Would love to get hold of a PCB please Dave.

I don't have any of the latest boards in stock at the moment. IanB may have some, I'm not sure.

However, the project is open source, and all the the designs are in github. The gerber files for the latest version are here:
https://github.com/hoglet67/RGBtoHDMI/t ... ufacturing

So if you are in a hurry, you (or anyone else) can order some boards directly from JLCPCB. Just upload the .zip file and select the default oprions.

I'm don't think there is sufficient demand for another "production" build of 10 boards. Robert (JudgeBeeb) made up 5 boards prior to ABUG to practice SMT soldering. At ABUG he was trying hard to give them away, and there was only one taker.

I don't currently have the time (or energy) to do another production run of these. The last 10 boards I built took the best part of a week to make up (doing the cables is very time consuming). I ended up spending ~£350 on PCBs, parts, sundries, tooling, postage and packaging. I think when I did the final accounts, I actually made a small loss! So next time I would need to charge a bit more.

Honestly I would prefer people to have a go a building this themselves. It's a great first project for SMT assembly.

Dave

[TheArduinoGuy]

OK thanks. I might get a few PCBs ordered from somewhere then.

[TheArduinoGuy]

FYI I've ordered 10 PCBs. I shall let you know how I get on. Thanks again.

[maniacminer]

I have been looking for a good RGB -> HDMI solution that would work with the VideoNuLA. I built a 16/6 MHz clock board, so I have solved the MODE7 problem so I am going to try a VideoNuLA again

Sorry, but the Pi based RGBtoHDMI is not compatible with VideoNuLA. There's not sufficient memory bandwidth for the Pi to handle 4 bits (each) of RGB. It's doing all the pixel copying and processing in software.

Dave

Ah, my mistake, I thought 6 bit meant 6 bits of RGB (18 bits) but it means digital RGBrgb, (2 bit RGB). I'm still interested in a board, I don't really want to make ten boards though

[maniacminer]

FYI I've ordered 10 PCBs. I shall let you know how I get on. Thanks again.
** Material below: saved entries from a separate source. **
Formula; Symmetry; Method; Small-sphere absorption in water over the 700–1350 nm range [μm²/μm³]
Y4C2Cl5; Immm; ML-r2SCAN+rVV10; 5.37
Mg2Zn2Sn; Cmmm; ML-r2SCAN; 2.91
rhombohedral Y12Cr5Pd9Pt6; R32, rhombohedral; ML-r2SCAN; 5.44
Sc4Ag2Sn; P63/mmc; ML-r2SCAN; 6.93
SrGe2Ru6; P4/mmm; ML-r2SCAN; 3.21
monoclinic HfGa2Au6; C2/m, monoclinic; ML-r2SCAN; 3.86
rhombohedral Mg2Hf2Co3; R-3m, rhombohedral; ML-r2SCAN; 5.01
monoclinic Sr4RhCu2; C2/m, monoclinic; ML-r2SCAN; 8.29
La3Ga2; P4/mbm; ML-r2SCAN; 5.05
hexagonal Ga2ZnSn; P63/mmc, hexagonal; ML-r2SCAN; 0.86
orthorhombic Zr3RaO; Cmcm, orthorhombic; ML-r2SCAN; 5.30
orthorhombic MnPdB2; Pmc21, orthorhombic; ML-r2SCAN; 5.00
rhombohedral La3AlGa3Cu3Pt2; R-3m, rhombohedral; ML-r2SCAN; 5.82
YbFe4Ga; P6/mmm; ML-r2SCAN; 5.06
orthorhombic Ru2ZnAs; Cmcm, orthorhombic; ML-r2SCAN; 6.22
LaWGe3; P63/mmc; ML-r2SCAN; 4.29
orthorhombic Sr2NiSi; Amm2, orthorhombic; ML-r2SCAN; 6.74
orthorhombic Y2Ni3; Immm, orthorhombic; ML-r2SCAN; 4.70
trigonal Y8Ge4TeSe3; P3m1, trigonal; ML-r2SCAN; 5.96
tetragonal ZrRh2Zn; P4/mmm, tetragonal; ML-r2SCAN; 3.01
tetragonal Cu3KS4; I-42m, tetragonal; ML-r2SCAN; 18.4
tetragonal Ba2AuIn3Pb4; P-4m2, tetragonal; ML-r2SCAN; 4.88
cubic Cu6Ga2B; Fm-3m, cubic; ML-r2SCAN; 3.58
tetragonal Zr8Sn4CN3; P4/mmm, tetragonal; ML-r2SCAN; 5.89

Estimates, from a fitted model

# ML-estimated atomic volume [Å³]; ML-estimated Debye temperature Θ_D [K]; ML-estimated formation enthalpy [eV/atom]
C$_{2}$Mn(OF)$_{2}$ | 12.73 327 -1.66
tetragonal H$_{6}$AgSi$_{4}$N$_{3}$ (I$\bar{4}$2d, no. 122) | 13.06 335 -0.21
CCl$_{2}$Se$_{2}$S$_{2}$O$_{3}$F$_{3}$ | 19.11 166 -0.94
orthorhombic Rb$_{2}$CuC$_{2}$O$_{6}$ (Fdd2, no. 43) | 15.44 259 -1.66
Na2Zr0.1Ir0.9O3 | 11.63 354 -1.57
Bi$_{2}$P$_{3}$S$_{9}$ | 23.7 208 -0.31
Ag$_{2}$MgGeO$_{4}$ | 13.60 241 -1.56
YAgHgTe3 | 29.6 150 -0.74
# Predictions of a model fitted to DFT for known or invented materials

formula	space group	system	theory	remark	result
CsBiCuCl6	C2	-	ML-r2SCAN + spin-orbit coupling	-	conduction spin splitting 20.4 meV
BiP$_2$RhO$_8$	I4$_1$/amd	-	ML-r²SCAN	-	vibrational free energy (200 K) 78.0 meV/atom
GeV$_3$O$_9$	P4/ncc	-	ML-HSE	-	predicted band gap with spin-orbit coupling 2.70 eV
MgSn(SO$_4$)$_3$	R3c	-	ML-r2SCAN shifted to the HSE06 gap	-	predicted onset above band gap 0.733 eV
Cs4Sn3Ge9S8	P63/mmc	-	ML-r2SCAN+rVV10	-	vibrational free energy (600 K) -186 meV/atom
Yb$_2$In	Pnma	-	ML-r²SCAN	-	interband ε2 (1 eV) 31.3
NbTeSe$_2$	P2/m	-	ML-r2SCAN+rVV10	-	reflectance (550 nm) 41.6 %
Lu$_2$Ir$_5$B$_4$	Fmmm	-	ML-r²SCAN	-	lowest plasma frequency 2.71 eV
BaGd$_2$H$_2$I$_2$	I4/mmm	-	ML-r²SCAN	-	largest atomic moment 7.0 μB
Hf$_3$Al$_3$C	Fd$\bar{3}$m	-	ML-r²SCAN	-	states at the Fermi level 0.593 per eV per atom
podlesnoite (BaCa$_2$(CO$_3$)$_2$F$_2$)	-	Pm incorporated on the Ca sublattice (PmCa), in the growth regime where the defect forms most readily	ML-r2SCAN with HSE06 band edges	further charges may be stable	formation energy with Fermi level at valence band top (charge 0) 2.17 eV
Na$_2$YSiS$_5$	R$\bar{3}$	-	ML-r²SCAN	-	predicted gap slope with log volume 0.91 eV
chalcopyrite LiAlTe2, Si_Al by ML-DD-RSH-CAM (remark: further charges may be stable) → transition level below conduction band (0/-1) 1.09 eV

- Sr₃AsN(001) surface (P4₁22, No. 91), from the bulk band edges: ML-r2SCAN meta-GGA E_vac − E_VBM 2.24 eV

Formula; Space group; Case; Theory; Remark; Result
K2NaAlSb2; Ibam; antimony vacancy hopping, path: the easiest; ML-HSE06 on a learned potential's paths; -; migration energy 1.23 eV
Bi4Sb3S11; P2221; O on S's site; ML-hybrid DFT (HSE06); further charges may be stable; (0/-) defect level above the top of the valence band 1.43 eV
Bi4As2Se3; R-3m; -; ML-HSE06 with spin-orbit coupling; -; estimated E_g 0.00 eV
Au3Cu on Cd2SeTe(001); -; -; ML-DFT (r2SCAN); -; specific interfacial energy 0.62 J/m²
InAlSn3N4; P3m1; (0001) surface; ML-r²SCAN+rVV10; -; work function φ 4.32 eV
BaSrTe2Pd2O12; P312; -; ML-DFT (r2SCAN); -; ε_elec from r2SCAN 4.30
a-Al2O3–ZrO2–SrO (62.6 mol% Al2O3, 32.5 mol% ZrO2, 4.9 mol% SrO); -; -; ML-r²SCAN+rVV10; a learned potential made the glass; modulus of elasticity 146 GPa
ordered Ni3As0.5P0.5; Amm2; -; ML-DFT (r2SCAN); -; formation energy from the elements -0.27 eV per atom
TiCoZn; Cmcm; -; ML-DFT (r2SCAN); -; formation energy from the elements -0.27 eV per atom
RaSrSi2O6; P-1; -; ML-DFT (r2SCAN); -; electron band mass 0.44 mₑ
amorphous Hf62W28Ti10 oxide; -; -; ML-r²SCAN+rVV10; a learned potential made the glass; energy of formation from the elements -3.16 eV per atom
Fm-3m Co2FeAl(110) on Pnma LaFeO3(100); -; -; ML-r²SCAN+rVV10; this method failed a lab check; W_sep 1.76 J/m²
Li3PO4; C2/c; Li and P on each other's sites, charge: 0; ML-DFT (r2SCAN); -; defect formation energy E_form of a closely spaced antisite pair 4.62 eV
bcc W (100)/cubic K2PtCl6 (100); -; -; ML-r²SCAN+rVV10 with HSE06 band edges; this method failed a lab check; φ_Bn 0.70 eV
hexagonal Ni3N (0001) on hexagonal Cr2AlC (0001); -; -; ML-r²SCAN+rVV10; this method failed a lab check; W_sep 5.63 J/m²
Mg3BeZn2Te4Se2; P-4; temperature: 300; ML-r²SCAN+rVV10; -; isotopically pure average lattice thermal conductivity at room temperature (r2SCAN, BTE) 10.4 W/m-K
ML estimates:

bilayer WO3 by ML-r²SCAN+rVV10 (remark: this method failed a lab check) -> work of separation 0.423 J/m²
Ca3V2O8 (Cmce, no. 64) by ML-PBEsol+U (remark: without LO-TO splitting) -> highest-frequency Γ mode without LO–TO splitting 911 cm^-1
LaCoC2 (Amm2, no. 38) by ML-r2SCAN -> ΔH_f -0.26 eV/atom
ZnAlCS4 (I-4, no. 82) by ML-r2SCAN -> electronic part of the relative permittivity (ε_el) 5.06
Sr2YRuO6 (P2/m, no. 10) by ML-r2SCAN -> hole mass 3.9 m0
KNaAsRhO4 (P1, no. 1) by ML-r2SCAN -> r2SCAN high-frequency relative permittivity 3.90
Na2ZnNiN4 (P2/c, no. 13) by ML-r2SCAN -> G 26.1 GPa
In0.3125Ga0.6875As0.75Sb0.25/Al0.5Ga0.5As heterostructure, pseudomorphic on InP(001) by ML-HSE06+SOC (remark: this method failed a lab check) -> CBM of the second layer relative to the first layer 0.57 eV
a-Zr–Al–Si–O (22.8 at.% Zr, 6.9 at.% Al, 4.8 at.% Si and 65.5 at.% O) by ML-r²SCAN+rVV10 (remark: a learned potential made the glass) -> volumetric mass density 4.68 g/cm3
a-GaGeTeS (atomic ratio Ga:Ge:Te:S = 10:12:4:74) by ML-r2SCAN (remark: a learned potential made the glass) -> low-frequency dielectric constant 7.5
Cs2Al6Ge2Sb3As (Pm, no. 6) by ML-HSE06 -> predicted band gap 0.94 eV
Ca2NiMoO6 (I4/m), (100) surface by ML-r2SCAN -> IP 5.86 eV
HfNbNi2 (R3m), (11-20) surface by ML-RPBE -> work function 4.09 eV
Sr12Ga14O33 (I-4, no. 82), strontium antisite on the oxygen site by ML-DD-RSH-CAM (remark: further charges may be stable) -> (0/-) thermodynamic transition level above the valence band edge 5.15 eV
CoIr (Fd-3m, no. 227) by ML-r2SCAN -> Drude plasma energy ħΩ_p 6.73 eV
CaHf15Sn8N8 (Pm) by ML-LDA -> G 67 GPa
InOF (Pnma, no. 62), (100)-oriented surface by ML-r²SCAN+rVV10 -> IP 7.70 eV
Pd3Pb contact on Ga2AsP(001) by ML-r2SCAN -> γ_int 0.33 J/m²
Bi5Se (Imm2, no. 44), (110)-oriented surface by ML-r²SCAN+rVV10 -> work function 4.11 eV
Cr4Pd7PtO28 (R3m, no. 160) by ML-r²SCAN+rVV10 -> predicted band gap 0.78 eV
Zn2Si (Pnma, no. 62), (111)-oriented surface by an ML model of the study of adsorption in HSE06 (starting from r²SCAN's structures) -> H adsorption energy (HSE06) -0.02 eV
amorphous Si68N11C13H8 at 2.535 g/cm³ by ML-r2SCAN (remark: a learned potential made the glass) -> low-frequency dielectric constant 15.9
In0.375Ga0.625P/AlAs heterostructure, pseudomorphic on GaSb(001) by ML-HSE06+SOC (remark: this method failed a lab check) -> CBM of the second layer relative to the first layer 0.27 eV
Sr6CaBi4Se2S11 (P-1, no. 2) by ML-r2SCAN -> low-frequency dielectric constant 36.6
Y5Bi2O12 (C2/m, no. 12), (11-2)-oriented surface by ML-r2SCAN -> NH3 adsorption energy (r2SCAN) -1.24 eV
C5H9NO2 (P-1, no. 2) by ML-r²SCAN+rVV10 -> hole mass 7.4 m0
Ag4CdSi2Te7 (C2, no. 5) by ML-HSE06 with spin-orbit coupling where it matters, averaged at 300 K, over all directions -> average effective mass of holes with the HSE06 hybrid functional 0.51 m0
AlAs/In0.9375Ga0.0625P heterostructure, pseudomorphic on InAs0.25P0.75(110) by ML-HSE06+SOC (remark: this method failed a lab check) -> CBM of the second layer relative to the first layer -0.50 eV
ZnInGa2 (P21/m, no. 11) by ML-r2SCAN -> G 14.0 GPa
K2Sr2I4ClF (P-1, no. 2) by ML-r²SCAN+rVV10 -> conduction-band effective mass 0.43 m0
MgSeO4 (Pnma, no. 62), nitrogen at the oxygen position by ML-r²SCAN with HSE06 band edges (remark: further charges may be stable) -> (0/-) thermodynamic transition level above the valence band edge 2.82 eV
Zr8V5 (R-3m, no. 166), neutral vacancy on the vanadium sublattice, V-rich growth conditions by ML-r2SCAN -> ΔE_f 1.52 eV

Estimates from a network trained on simulations for known or invented materials

When Pd2Au3Ca2 (space group C2/m) is calculated with ML-r²SCAN, the formation energy from the elements is -0.6 eV/atom. We ran ML-r²SCAN on Hf3Mg3LuF21 (space group C2/c) (remark: without LO-TO splitting) and found that its maximum zone-center phonon frequency (no LO-TO splitting) is 654 cm⁻¹. When the (110) facet of TaSb3 (space group Pm-3m) is calculated with ML-GGA-PBEsol, the work function is 4.5 eV. When monoclinic LaTaO4(100) grown on hexagonal AlN(11-20) is calculated with ML-r2SCAN+rVV10 (remark: this method failed a lab check), the ideal work of separation is 1.6 J m⁻². When CoO2H (space group Pnma) is calculated with ML-QSGW, the estimated band gap is 5.1 eV. When Cu(001) on LaGaO3(010) (orthorhombic perovskite structure) is calculated with ML-r2SCAN+rVV10 with HSE06 band edges, the n-type Schottky barrier height is 2.8 eV. We ran ML-r²SCAN on melt-quenched amorphous Al30Fe53Ni17 (remark: a learned potential made the glass; the modulus is about 15% above a fully relaxed glass's) and found that its E is 137 GPa. We ran ML-r2SCAN with HSE06's shift on glassy Ge37Sb46Te17 (remark: a learned potential made the glass; this method failed a lab check) and found that its estimated optical gap E_opt from Tauc extrapolation is 0.3 eV.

Learned estimates of DFT results for possibly hypothetical materials (not calculations).

With ML-r2SCAN+rVV10, we obtain for 1L MoSe2 supported on Cd(0001) a unrelaxed work of separation of 0.5 J/m².
With ML-r2SCAN+rVV10, we obtain for 1L PtSe2 supported on Hf(10-10) a unrelaxed work of separation of 4.6 J/m².
Calculations on monolayer SnS on In(101) with ML-r2SCAN+rVV10 yield a unrelaxed work of separation of 0.5 J/m².
With ML-r2SCAN+rVV10, we obtain for 1L SnS supported on Ru(0001) a unrelaxed work of separation of 2.3 J/m².
With ML-r2SCAN+rVV10, we obtain for 1L SnSe2 supported on Rh(111) a unrelaxed work of separation of 3.3 J/m².
Calculations on monolayer MoTe2 on Ag(111) with ML-r2SCAN+rVV10 yield a unrelaxed work of separation of 0.8 J/m².
Calculations on monolayer ZrSe2 on Ni(100) with ML-r2SCAN+rVV10 yield a unrelaxed work of separation of 1.6 J/m².
With ML-r2SCAN+rVV10, we obtain for 1L SnSe2 supported on Cu(100) a unrelaxed work of separation of 3.1 J/m².
With ML-r2SCAN+rVV10, we obtain for 1L WSe2 supported on CuZn(110) a unrelaxed work of separation of 0.6 J/m².
With ML-r2SCAN+rVV10, we obtain for 1L WSe2 supported on WSi2(110) a unrelaxed work of separation of 0.7 J/m².
Calculations on 1L BiOI supported on NiTe2 with ML-r2SCAN+rVV10 yield a unrelaxed work of separation of 0.2 J/m².
With ML-r2SCAN+rVV10, we obtain for 1L BiOI supported on RhTe2 a unrelaxed work of separation of 0.2 J/m².
With ML-r2SCAN+rVV10, we obtain for monolayer SnS on Sb(0001) a unrelaxed work of separation of 0.3 J/m².
Calculations on 1L InSe supported on Cd(10-10) with ML-r2SCAN+rVV10 yield a unrelaxed work of separation of 0.3 J/m².
With ML-r2SCAN+rVV10, we obtain for 1L BiOI supported on TaC(100) a unrelaxed work of separation of 0.5 J/m².
With ML-r2SCAN+rVV10, we obtain for 1L WSi2N4 supported on Ag(100) a unrelaxed work of separation of 0.4 J/m².
With ML-r2SCAN+rVV10, we obtain for monolayer GaS on Cu(100) a unrelaxed work of separation of 0.7 J/m².
With ML-r2SCAN+rVV10, we obtain for 1L SnSe supported on Al(110) a unrelaxed work of separation of 1.0 J/m².
With ML-r2SCAN+rVV10, we obtain for 1L Bi2Se3 supported on Ag(110) a unrelaxed work of separation of 0.8 J/m².
With ML-r2SCAN+rVV10, we obtain for 1L SnS2 supported on NbN(100) a unrelaxed work of separation of 2.9 J/m².
With ML-r2SCAN+rVV10, we obtain for 1L MoSe2 supported on Cu(110) a unrelaxed work of separation of 1.0 J/m².
Calculations on monolayer GaTe on NbS2 with ML-r2SCAN+rVV10 yield a unrelaxed work of separation of 0.3 J/m².
Calculations on 1L phosphorene supported on Pt(110) with ML-r2SCAN+rVV10 yield a unrelaxed work of separation of 3.7 J/m².
Calculations on 1L BiOI supported on Sn(100) with ML-r2SCAN+rVV10 yield a unrelaxed work of separation of 0.3 J/m².
Calculations on 1L MoS2 supported on RuO2(110) with ML-r2SCAN+rVV10 yield a unrelaxed work of separation of 0.4 J/m².
Calculations on 1L PbI2 supported on Ru(10-10) with ML-r2SCAN+rVV10 yield a unrelaxed work of separation of 1.0 J/m².
With ML-r2SCAN+rVV10, we obtain for 1L WSi2N4 supported on IrTe2 a unrelaxed work of separation of 0.3 J/m².
Calculations on 1L ZrS3 supported on VTe2 with ML-r2SCAN+rVV10 yield a unrelaxed work of separation of 0.3 J/m².
Calculations on 1L MoTe2 supported on Ag(110) with ML-r2SCAN+rVV10 yield a unrelaxed work of separation of 0.8 J/m².
Calculations on 1L InSe supported on Hf(10-10) with ML-r2SCAN+rVV10 yield a unrelaxed work of separation of 5.0 J/m².
Calculations on 1L α-In2Se3 (octahedral In down) supported on Cu(100) with ML-r2SCAN+rVV10 yield a unrelaxed work of separation of 1.6 J/m².
Calculations on 1L ZrNCl supported on NbC(100) with ML-r2SCAN+rVV10 yield a unrelaxed work of separation of 0.6 J/m².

MgZnHfO4 [Imma] | ML-r²SCAN, quasi-harmonic to first order | r²SCAN orientation-averaged coefficient of linear thermal expansion at room temperature 6.9 ppm/°C
GdBi3O6 [R-3m] | ML-r2SCAN | average linear thermal expansion coefficient at room temperature 9.1 ppm/°C
FeCo3 [Fm-3m] | ML-r²SCAN, quasi-harmonic to first order | r²SCAN orientation-averaged coefficient of linear thermal expansion at room temperature 9.1 ppm/°C
Ti3SiAs [Cmcm] | ML-r²SCAN, quasi-harmonic to first order | r²SCAN orientation-averaged coefficient of linear thermal expansion at room temperature 8.5 ppm/°C
Y2SiB2O8 [P-1] | ML-r2SCAN | average linear thermal expansion coefficient at room temperature 6.5 ppm/°C
MgNi3Hg2 [I4_1/amd] | ML-r²SCAN, quasi-harmonic to first order | r²SCAN orientation-averaged coefficient of linear thermal expansion at room temperature 17.4 ppm/°C
ThInSnSb [P2_1/m] | ML-r²SCAN, quasi-harmonic to first order | r²SCAN orientation-averaged coefficient of linear thermal expansion at room temperature 13.4 ppm/°C
SrCa2Pt3O9 [Cmcm] | ML-r2SCAN | average linear thermal expansion coefficient at room temperature 7.0 ppm/°C
Cd3BeTe4 [I-42m] | ML-r²SCAN+rVV10 | average linear thermal expansion coefficient at room temperature 6.7 ppm/°C
La4Ta15CoCu4Ru18 [Pmc2_1] | ML-r²SCAN, quasi-harmonic to first order | r²SCAN orientation-averaged coefficient of linear thermal expansion at room temperature 6.8 ppm/°C
V2Rh [P63/mcm] | ML-r²SCAN, quasi-harmonic to first order | r²SCAN orientation-averaged coefficient of linear thermal expansion at room temperature 7.7 ppm/°C
LaTiN2 [P4/nmm] | ML-r2SCAN | average linear thermal expansion coefficient at room temperature 7.8 ppm/°C
Li2Zr6AlN6 [P3m1] | ML-r²SCAN, quasi-harmonic to first order | r²SCAN orientation-averaged coefficient of linear thermal expansion at room temperature 8.3 ppm/°C
RhGe [Pnma] | ML-r2SCAN | average linear thermal expansion coefficient at room temperature 10.4 ppm/°C
TiAl8C7 [R-3m] | ML-r2SCAN | average linear thermal expansion coefficient at room temperature 6.2 ppm/°C
Mg2Al3 [P4_132] | ML-r2SCAN | average linear thermal expansion coefficient at room temperature 18.7 ppm/°C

Learned estimates of DFT results for materials that may not exist (not first-principles results).

Cs2KAlCl6 [Fm-3m]; ML-HSE06; estimated band gap 6.19 eV
(110) intermetallic VWIr2 surface [Cmmm]; ML-RPBE; Ead of H using RPBE -0.57 eV
amorphous Hf45La28Zr27 oxynitride with 76% N; ML-r²SCAN (remark: a learned potential made the glass); DC dielectric constant 27.0
francium lutetium silver fluoride Fr2LuAgF6 [Fm-3m], (110) surface plane; ML-r²SCAN; specific surface energy 0.39 J/m²
hexagonal MoTe2 (0001)/cubic InP (110) heterojunction; ML-r2SCAN+rVV10 with HSE06 band edges; barrier height for holes going from the film to the substrate 0.30 eV
cubic PtP2 (110)/cubic Co3O4 (100) heterojunction; ML-r2SCAN+rVV10 with HSE06 band edges; barrier height for holes going from the film to the substrate 1.01 eV
Cr2SiO4 [Fd-3m], Cr migration by the vacancy mechanism, charge: 2, path: the easiest; ML-r2SCAN+U on a learned potential's paths; barrier height for migration 1.55 eV
ZrZn2/β-Ga2O3 (100) interface; ML-r²SCAN; interfacial energy -1.79 J/m²
Mg3PO4 [I4_132]; ML-r2SCAN+U; K0 118 GPa
MnInGe [Fddd], In and Ge on each other's sites, charge: 0; ML-r²SCAN; total energy change on exchanging the positions of two nearby atoms 0.29 eV
In0.4375Al0.5Ga0.0625P/AlAs, coherently strained to (110)-oriented In0.3125Al0.6875P; ML-HSE06 + SOC (remark: this method failed a lab check); barrier height for holes going from the first layer to the second layer -0.25 eV
a-Hf0.72Zr0.28OxNy (N/(N+O) = 0.5); ML-r2SCAN with HSE06's shift (remark: a learned potential made the glass; this method failed a lab check); estimated optical band gap (Tauc) 3.10 eV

Neural-network predictions for real and hypothetical materials (not first-principles results)

When the lanthanum platinum silicide LaPtSi$_2$ (Cmcm, orthorhombic) is calculated with ML-DFT-r2SCAN, the vibrational free energy (298 K) is -14 meV/atom. When AlSc3Mo4 (P4/mmm) is calculated with ML-DFT-r2SCAN, the daylight through a 10 nm film is 22.9 %. We ran ML-r²SCAN+U on the magnesium manganese oxide Mg$_3$Mn$_4$O$_7$ (Immm, orthorhombic) and found that its predicted least direct gap is 2.65 eV. When Ga$_{15}$AuSi$_{16}$O$_{48}$ (Cm, monoclinic) is calculated with ML-DFT-r2SCAN, the density is 4.53 g/cm³.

{"formula": "GeSiTe2", "sg": "R3m", "xc": "ML-HSE06 hybrid DFT", "predicted bandgap energy [eV]": 0.16}
{"formula": "Tm2(Pt2O4)3·6H2O", "sg": "P-1", "case": "(112) surface, from the bulk band edges", "xc": "ML-HSE06 hybrid DFT", "remark": "4f levels left out", "valence band maximum below the vacuum level [eV]": 6.04}
{"formula": "CaCuAl", "sg": "Imma", "xc": "ML-r2SCAN meta-GGA", "plasma frequency ωp [eV]": 5.03}
{"formula": "Sr2NiN2", "sg": "I4/mmm", "xc": "ML-r2SCAN meta-GGA", "remark": "without LO-TO splitting", "ω_max(Γ) [cm^-1]": 761}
Q: What does ML-r2SCAN+rVV10 give for the hexagonal GaS(0001)/cubic TiN(100) interface (remark: this method failed a lab check)?
A: The work per unit area to separate the interface into two free surfaces is 0.59 J/m^2.

Q: What does ML-HSE06 with spin–orbit coupling give for the interface of ZnO with InxGa1−xN (x = 0.125) on Mg0.25Zn0.75O(0001) (remark: this method failed a lab check)?
A: The hole barrier from ZnO into In0.125Ga0.875N is -0.07 eV.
At the ML-r2SCAN meta-GGA level, ordered SrMg₀.₂₅Zn₀.₇₅ in Pmmm shows a negative of the ratio of the real to the imaginary part of the permittivity at 633 nm of 0.49.

According to ML-r2SCAN meta-GGA, Ti₂Pt₉Ni in P4/mmm has an imaginary part of the interband dielectric function at 1 eV of 46.7.

At the ML-r2SCAN meta-GGA level, Sr₃H₂₈C₁₂N₁₀ in R-3c shows a Young's modulus (Y) of 19.8 GPa.

According to ML-r2SCAN meta-GGA, LiSc(GeO₃)₂ in C2/c has a hole polaron coupling constant (Froehlich alpha) of 5.1.

According to ML-r2SCAN meta-GGA, Y₂Pd₃CuGa₄ in P-4m2 has a DOS at EF with SOC of 0.553 per eV per atom.

At the ML-r2SCAN+U level, Ba2La4CuPtO10 in Cmmm shows an estimated smallest direct gap of 2.12 eV.

At the ML-r2SCAN+U+rVV10 level, KTlCoBr₄ in I-4 shows a CB1–CB2 separation within the CBM spin channel of 0.03 eV.

At the ML-r2SCAN+U level, Zr8FeBr16Cl6 in P21/c shows an electron effective mass along [001] of 8.2 m0.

Task: estimate the ML-DFT (r2SCAN) result for LaRhSn (space group Cmcm).
Answer: predicted band gap 0.0 eV

Task: estimate the ML-r2SCAN+U result for Rb2Co2Se3SO16 (space group P2_1/c).
Answer: predicted band gap 3.1 eV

Output of a DFT surrogate:

[ML-r2SCAN with HSE06 band edges] CoAcF₆ (R3̄), fluorine interstitial (remark: further charges may be stable): acceptor level (0/-) above E_v = 2.17 eV
[ML-DFT-HSE06] CsCd₄P₃ (P4/mmm), phosphorus vacancy (remark: further charges may be stable): acceptor level (0/-) above E_v = 1.06 eV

Within ML-GGA-PBEsol, a (010)-oriented surface of orthorhombic N1 O2 Ta1 V2 in Amm2, #38 is found to have a work function of 4.05 eV.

If you're interested in selling a board, I would be interested in buying one.

[TheArduinoGuy]

Sure I ordered extra in case other people wanted one too.

[marcusjambler]

Sure I ordered extra in case other people wanted one too.

I'll take one board please.

[TheArduinoGuy]

OK I shall set 2 aside when they get here

[TheArduinoGuy]

Does anyone know if this will work with a Sega Dreamcast ?

[hoglet]

Does anyone know if this will work with a Sega Dreamcast ?

Sorry, no it won't - the Dreamcast has too many colours.

A bit of history....RGBtoHDMI started out as a Beeb only project, which meant it only need to deal with 1-bit RGB. IanB has done some excellent work to generalize this, so it now supports 2-bit RGB. He's also designed an additional analog front-end with programmable DACs, to support a wider range of sources. So we do now support a wider range of machines, and support YUV as well as RGB.

But overall the limiting factor is the 2-bit RGB interface through the CPLD and into the Pi, which really limits it to 64-colours maximum. And even if the hardware supported a wider interface, it's doubtful that the Pi would have the memory bandwidth to support this.

It's for this reason that we don't support things like:
- Acorn Archimedes (4-bit RGB, giving 4096 colours)
- Video NuLA (4-bit RGB, giving 4096 colours)
- Dreamcast (8-bit RGB, giving 16 million colours)

Even the Spectrum has proved somewhat of a struggle, and it's not current possible to differentiate all the bright/normal colours.

As a rule of thumb, if the system produces less than 64 different colours and has an RGB output, then we can probably create a profile for it. If it's a YUV output, then we'd need to consider that on a case-by-case basis.

Dave

[TheArduinoGuy]

Thanks for the very comprehensive reply.